Gather from the listing below each line that includes the word "tensile", and copy it.

BEGIN Records for the task

First-principles data

DFT (r2SCAN) run on tetragonal La2Pd2Ga (space group P4/mbm) finished: mean atomic volume = 24 Å³ per atom
DFT (r2SCAN) run on monoclinic NaTa3O8 (space group C2/c) finished: mean atomic volume = 12 Å³ per atom [expt.: NaTa3O8 (Ibam): volume = 11.05 Å³/atom (diffraction)]
DFT (r2SCAN) run on orthorhombic Ti16CoC8As7 (space group Amm2) finished: mean atomic volume = 13 Å³ per atom
optB86b-vdW run on tetragonal MgGeP2 (magnesium germanium diphosphide) (space group I-42d) finished: mean atomic volume = 22 Å³ per atom
DFT (r2SCAN) run on Tm3Mg2Pd3 (space group P63/mcm) finished: mean atomic volume = 21 Å³ per atom
r2SCAN+rVV10 run on orthorhombic K3SeI (space group Pnma) finished: mean atomic volume = 43 Å³ per atom
DFT (r2SCAN) run on triclinic Pd7Au4Cd (space group P-1) finished: mean atomic volume = 16 Å³ per atom
r2SCAN+rVV10 run on monoclinic Sr3Zn2Sb4 (space group C2/m) finished: mean atomic volume = 30 Å³ per atom
hybrid DFT (HSE06) run on CrTiSbO6 (space group P42nm) finished: mean atomic volume = 11 Å³ per atom
HSEsol run on monoclinic BiIn15Te8Se16 (space group Cm) finished: mean atomic volume = 34 Å³ per atom
DFT (r2SCAN) run on orthorhombic Ca3Fe2O7 (space group Cmc2_1) finished: mean atomic volume = 11 Å³ per atom
DFT (r2SCAN) run on Ca7MgV8O16 (space group C2/m) finished: mean atomic volume = 11 Å³ per atom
formula & symmetry & case & theory & Young's modulus (at small strain) [GPa] \\
\hline
La2O3 & P-3m1 & A-type structure, in tension along [0001], other stresses relaxed & r²SCAN & 91 \\
PtAl2 & Fm-3m & fluorite-type structure, in tension along [110], other stresses relaxed & r²SCAN & 124 \\
Ga$_2$O$_3$ & C2/m, monoclinic & β-Ga₂O₃ prototype, setting b < c < a, β = 104°, tensile axis ∥ [10$\bar{1}$], other σ$_{ij}$ = 0 & r²SCAN & 210 \\
Ru & Fm$\bar{3}$m, cubic & tensile axis ∥ [100], all other σ$_{ij}$ = 0 & r²SCAN & 340 \\
RuAl & Pm-3m & in compression along [100], other stresses relaxed & r²SCAN & 243 \\
SiC & F$\bar{4}$3m, cubic & tensile axis ∥ [110], all other σ$_{ij}$ = 0 & r²SCAN & 492 \\
Rh & Fm$\bar{3}$m, cubic & [111] compression with full transverse and shear relaxation & r²SCAN & 481 \\
C & Fd$\bar{3}$m, cubic & tensile axis ∥ [210], all other σ$_{ij}$ = 0 & r²SCAN & 1156 \\
TaN & P$\bar{6}$m2, hexagonal & WC prototype, [2$\bar{1}$$\bar{1}$0] tensile loading, all other stresses zero & r²SCAN & 595 \\
LiTaO$_3$ & R3c, rhombohedral & LiNbO$_3$ prototype, [10$\bar{1}$1] tensile loading, all other stresses zero & r²SCAN & 238 \\
Ir & Fm$\bar{3}$m, cubic & tensile axis ∥ [110], all other σ$_{ij}$ = 0 & r²SCAN & 614 \\
HfN & Fm$\bar{3}$m, cubic & tensile axis ∥ [100], all other σ$_{ij}$ = 0 & r²SCAN & 608 \\
Ge & Fd$\bar{3}$m, cubic & [111] compression with full transverse and shear relaxation & r²SCAN & 152 \\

DFT results

Ta2TiWSi4 in Pmm2 was studied in HSE06 hybrid DFT, where its volume equals 15.2 Å³/atom.

BaAg2GeS2Te2 in C2 was studied in HSE06 hybrid DFT, where its mean distance from the Ge site to its 2 nearest neighbours equals 2.215 Å.

InP in P42/mnm was studied in HSE06 hybrid DFT, where its density equals 4.470 g/cm³, its mean distance to the nearest neighbour equals 2.536 Å, its lattice constant a equals 7.199 Å, its lattice constant c equals 4.180 Å and its mean distance from the In site to its 4 nearest neighbours equals 2.560 Å. Measurements on InP (F-43m) find a density of 4.79 g/cm³ (theoretical density).

LaNiCuSi in P-6m2 was studied in GGA-PBEsol, where its phonon-limited resistivity at 300 K equals 42.9 μΩ cm.

Within GGA-PBEsol, BaPb2N2 in P-3m1 is found to have a volume of 21.5 Å³/atom.

Within evGW0@PBEsol, Na2SrGeCl6 in R3 (on the lattice of Ag2SrGeCl6) is found to have a calculated band gap of 6.25 eV.

Within r2SCAN+D3(BJ)-ATM, ordered CuIn0.5Al0.5S2 in I-42m (-4.5% uniaxial strain along [001]) is found to have an energy relative to the unstrained cell of 6.689 meV/atom and a uniaxial stress, positive in tension of -2.328 GPa.

Within LAK, SrMgHgN2 in I4mm is found to have a hole mass (harmonic mean over directions) of 0.632 m_e.

Au2ZnSiTe4 in I-42m was studied in vdW-DF3-opt2, where its energy of formation equals -0.02 eV/atom.

Within PET-OMat-S (machine-learned potential), InAgSeTe in R-3m is found to have a volume of 27.8 Å³/atom.

Within HISS, AgFeO2 in I-42d (remark: without LO-TO splitting) is found to have a top optical phonon of 757 cm-1. As measured, AgFeO2 (3R delafossite, R-3m) has a highest zone-centre phonon of 645 cm⁻¹ (single crystal, 300 K, Raman spectroscopy).

Within GGA-PBEsol, Li2TlAlSe2S2 in C2 is found to have an energy of formation of -0.89 eV/atom.

Within MACE-MPA-0 (machine-learned potential), AgAl6 in C2/m is found to have a bulk modulus of 83 GPa.

Rb2Zn2OSe2 in C2/m (+2% uniaxial strain along [100], other dimensions held) was studied in DD-r2SCANH, where its calculated smallest direct gap equals 3.794 eV.

MgSc2GeO6 in P-3m1 (+0.8% biaxial strain in the (0001) plane) was studied in DFT-LDA, where its energy relative to the unstrained cell equals 0.891 meV/atom and its mean in-plane stress, positive in tension equals 1.603 GPa.

SrHe2TiF6 in Fm-3m (on the lattice of CaHe2TiF6) was studied in r2SCAN meta-GGA (remark: without LO-TO splitting), where its top optical phonon equals 729 cm-1.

First-principles data

crystal & space group & method & result \\
\hline
CaMg5In6 & Immm & r2SCAN meta-GGA & perceptual lightness L* 90; a* 1; b* 0.00; C* 1 \\
Ac$_{3}$MnGa$_{2}$O$_{9}$ & No. 12 & r²SCAN+U & mean Bader effective charge Q$_{B}$ of Mn 1.82 e; mean Bader effective charge Q$_{B}$ of Ga 2.00 e; mean Bader effective charge Q$_{B}$ of Ac 2.29 e; mean Bader effective charge Q$_{B}$ of O -1.41 e \\
Zr8FeRh3 & C222 & r2SCAN meta-GGA & C11 140 GPa; C12 99.1 GPa; C13 103 GPa; C22 166 GPa; C23 122 GPa; C33 145 GPa \\
ScIn & No. 123 & r2SCAN meta-GGA & electric field gradient V$_{zz}$ at Sc 1.19 ×10²¹ V/m²; η of the EFG at Sc 0.00; Sc NQCC (absolute value) 6.33 MHz; highest nuclear quadrupole resonance frequency of scandium 1.36 MHz; electric field gradient V$_{zz}$ at In -13.5 ×10²¹ V/m²; η of the EFG at In 0.00 \\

Computed values

We ran DFT-PBEsol on In on W's site at the 1/2⟨111⟩ screw dislocation in W (Im-3m) (Burgers vector 1/2⟨111⟩, line along ⟨111⟩, one defect per 8.2 Å of line) and found that its In nearest-neighbour distance at the dislocation core is 2.72 angstrom, its Löwdin atomic charge of In at the dislocation core is -0.76 e, its core-centre distance of the minimum-energy site is 1.5 angstrom and its excess Voronoi volume of its most stable site in the clean dislocation core is 3.4 %.

When In substituting for Al at a c-type threading screw dislocation (TSD) in hexagonal aluminum nitride AlN (P6$_3$mc) (b = [0001], line direction [0001], lowest-energy core found, one defect every 10.0 Å along the line) is calculated with DFT-r2SCAN, the nearest-neighbour distance of In in the bulk, charge state 0 is 2.09 angstrom, the Löwdin atomic charge on In in the bulk (q = 0) is 0.98 e and the relaxation volume Ω$_{rel}$ in the bulk for charge state 0 is 8.9 Å^3.

When one extra In atom in porous carbon-doped silicon oxide (SiCOH) with two methyl groups for each three Si (q = +2, average of the lowest-energy sites of the cells) is calculated with DFT-r2SCAN (remark: this method missed its lab check; the glass is a bond-switching model), the nearest-neighbour distance from In is 2.28 angstrom.

When an extra In atom in amorphous Al2O3 (charge +1, mean over cells' lowest sites) is calculated with DFT-r2SCAN (remark: this method missed its lab check; a learned potential made the glass), the nearest-neighbour distance from In is 2.31 angstrom.

We ran DFT-r2SCAN on In on Si's site at the 90° Shockley partial in Si (Fd-3m) (Burgers vector 1/6⟨112⟩, line along ⟨110⟩, glide plane (111), core structure: glide set, with the double-period reconstruction, one defect per 15.4 Å of line) and found that its shortest bond length of In at the dislocation core in the -1 charge state is 2.55 angstrom, its Löwdin atomic charge of In at the dislocation core (defect charge state -1) is -0.06 e, its distance from the dislocation core center to the most stable site, q = -1 is 4.1 angstrom and its percentage excess in Voronoi volume, in the pristine core, at its preferred site in charge state -1 is 6.6 %.

We ran DFT-r2SCAN on an extra In atom in hydrogenated amorphous silicon carbide (SiC:H) with 42% H (charge 0, mean over cells' lowest sites) (remark: this method missed its lab check; the glass is a bond-switching model) and found that its nearest-neighbour distance from In is 2.28 angstrom.

When In on Zn's site at the threading mixed (a+c) dislocation in ZnO (P63mc) (Burgers vector 1/3⟨11-23⟩, line along [0001], glide plane (1-100), lowest core structure found, one defect per 10.4 Å of line) is calculated with DFT-r2SCAN, the nearest-neighbour distance of In in the bulk, charge state +1 is 2.06 angstrom and the Löwdin atomic charge on In in the bulk (q = +1) is 0.97 e.

When an isolated In atom dissolved in low-density a-SiO$_2$ (q = 0, average of the lowest-energy sites of the cells) is calculated with DFT-r2SCAN (remark: this method missed its lab check; the glass is a bond-switching model), the nearest-neighbour distance from In is 3.13 angstrom.

We ran DFT-r2SCAN on interstitial In in amorphous Al$_3$O$_3$N (q = 0, average of the lowest-energy sites of the cells) (remark: this method missed its lab check; a learned potential made the glass; charge or spin leaves the guest in some cells) and found that its nearest-neighbour distance from In is 2.27 angstrom.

tetragonal TaVC2 (P4/mmm, tetragonal) / GGA-PBEsol (remark: without LO-TO splitting) / top optical phonon: 703 cm⁻¹
TiSiC2 (P63mc) / SevenNet-0 (machine-learned potential) (remark: without LO-TO splitting) / top optical phonon: 742 cm⁻¹
orthorhombic PbSnSSe (Pmm2, orthorhombic) / r²SCAN (remark: without LO-TO splitting) / top optical phonon: 175 cm⁻¹
trigonal In2O3 (P-3m1, trigonal) / GGA-PBE (remark: without LO-TO splitting) / top optical phonon: 486 cm⁻¹ [experimental value: In2O3 (Ia-3): highest zone-centre phonon = 636 cm⁻¹ (at 10 K, by Raman spectroscopy, on a single crystal)]
hcp Zr / GGA-PBEsol (remark: without LO-TO splitting) / top optical phonon: 162 cm⁻¹
hexagonal Pt6Si2Ge (P-6, hexagonal) / PET-OMat-S (machine-learned potential) (remark: without LO-TO splitting) / top optical phonon: 353 cm⁻¹
cubic BaCaHf2O6 (Fm-3m, cubic) / SevenNet-0 (machine-learned potential) (remark: without LO-TO splitting) / top optical phonon: 823 cm⁻¹
trigonal B2NP (P3m1, trigonal) / GGA-PBE (remark: without LO-TO splitting) / top optical phonon: 954 cm⁻¹
cubic LaAlO3, (111) in-plane biaxial strain of -2% / GGA-PBEsol (remark: without LO-TO splitting) / top optical phonon: 725 cm⁻¹
tetragonal Au5Cl4Br (I4/mmm, tetragonal) / GGA-PBEsol (remark: without LO-TO splitting) / top optical phonon: 274 cm⁻¹
GeO, 2D sheet, in the NiO lattice / SevenNet-0 (machine-learned potential) (remark: without LO-TO splitting) / top optical phonon: 459 cm⁻¹
In3Ga3As5Sb (Pm) / GGA-PBE (remark: without LO-TO splitting) / top optical phonon: 225 cm⁻¹
NbMnB (Fmmm) / PET-OMat-S (machine-learned potential) (remark: without LO-TO splitting) / top optical phonon: 651 cm⁻¹
tetragonal ZrO2 (P42/nmc, tetragonal), uniaxially strained by +2% along [001] / CHGNet 0.3.0 (machine-learned potential) (remark: without LO-TO splitting) / top optical phonon: 572 cm⁻¹ [experimental value: unstrained ZrO2 (tetragonal, P42/nmc): highest zone-centre phonon = 648 cm⁻¹ (powder, Raman spectroscopy)]
cubic Lu3GaN4 (Pm-3m, cubic) / MACE-MPA-0 (machine-learned potential) (remark: without LO-TO splitting) / top optical phonon: 489 cm⁻¹
wurtzite SiGe, -3.6% uniaxial deformation along [0001], cell otherwise fixed / DFT-LDA (remark: without LO-TO splitting) / top optical phonon: 435 cm⁻¹ [experimental value: Si0.5Ge0.5 (diamond-type random alloy, Fd-3m): highest zone-centre phonon = 490 cm⁻¹ (film, 300 K, Raman scattering)]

Calculations on ScCo2Ga4 in R-3m, no. 166 (in the unit cell of ScIr2Ga4) with optPBE-vdW yield an electronic density of states near the Fermi level (within about 0.2 eV) of 0.754 states/eV per atom.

First-principles data

According to GGA-PBE, P substituting for C (site 3 of 3) in Ti8C5 [R-3m] (20% P) has a density of electronic states g(E) within roughly 0.4 eV on either side of the Fermi level of 0.513 states/eV per atom.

END Records for the task

→ **The completed task**
Ga$_2$O$_3$ & C2/m, monoclinic & β-Ga₂O₃ prototype, setting b < c < a, β = 104°, tensile axis ∥ [10$\bar{1}$], other σ$_{ij}$ = 0 & r²SCAN & 210 \\
Ru & Fm$\bar{3}$m, cubic & tensile axis ∥ [100], all other σ$_{ij}$ = 0 & r²SCAN & 340 \\
SiC & F$\bar{4}$3m, cubic & tensile axis ∥ [110], all other σ$_{ij}$ = 0 & r²SCAN & 492 \\
C & Fd$\bar{3}$m, cubic & tensile axis ∥ [210], all other σ$_{ij}$ = 0 & r²SCAN & 1156 \\
TaN & P$\bar{6}$m2, hexagonal & WC prototype, [2$\bar{1}$$\bar{1}$0] tensile loading, all other stresses zero & r²SCAN & 595 \\
LiTaO$_3$ & R3c, rhombohedral & LiNbO$_3$ prototype, [10$\bar{1}$1] tensile loading, all other stresses zero & r²SCAN & 238 \\
Ir & Fm$\bar{3}$m, cubic & tensile axis ∥ [110], all other σ$_{ij}$ = 0 & r²SCAN & 614 \\
HfN & Fm$\bar{3}$m, cubic & tensile axis ∥ [100], all other σ$_{ij}$ = 0 & r²SCAN & 608 \\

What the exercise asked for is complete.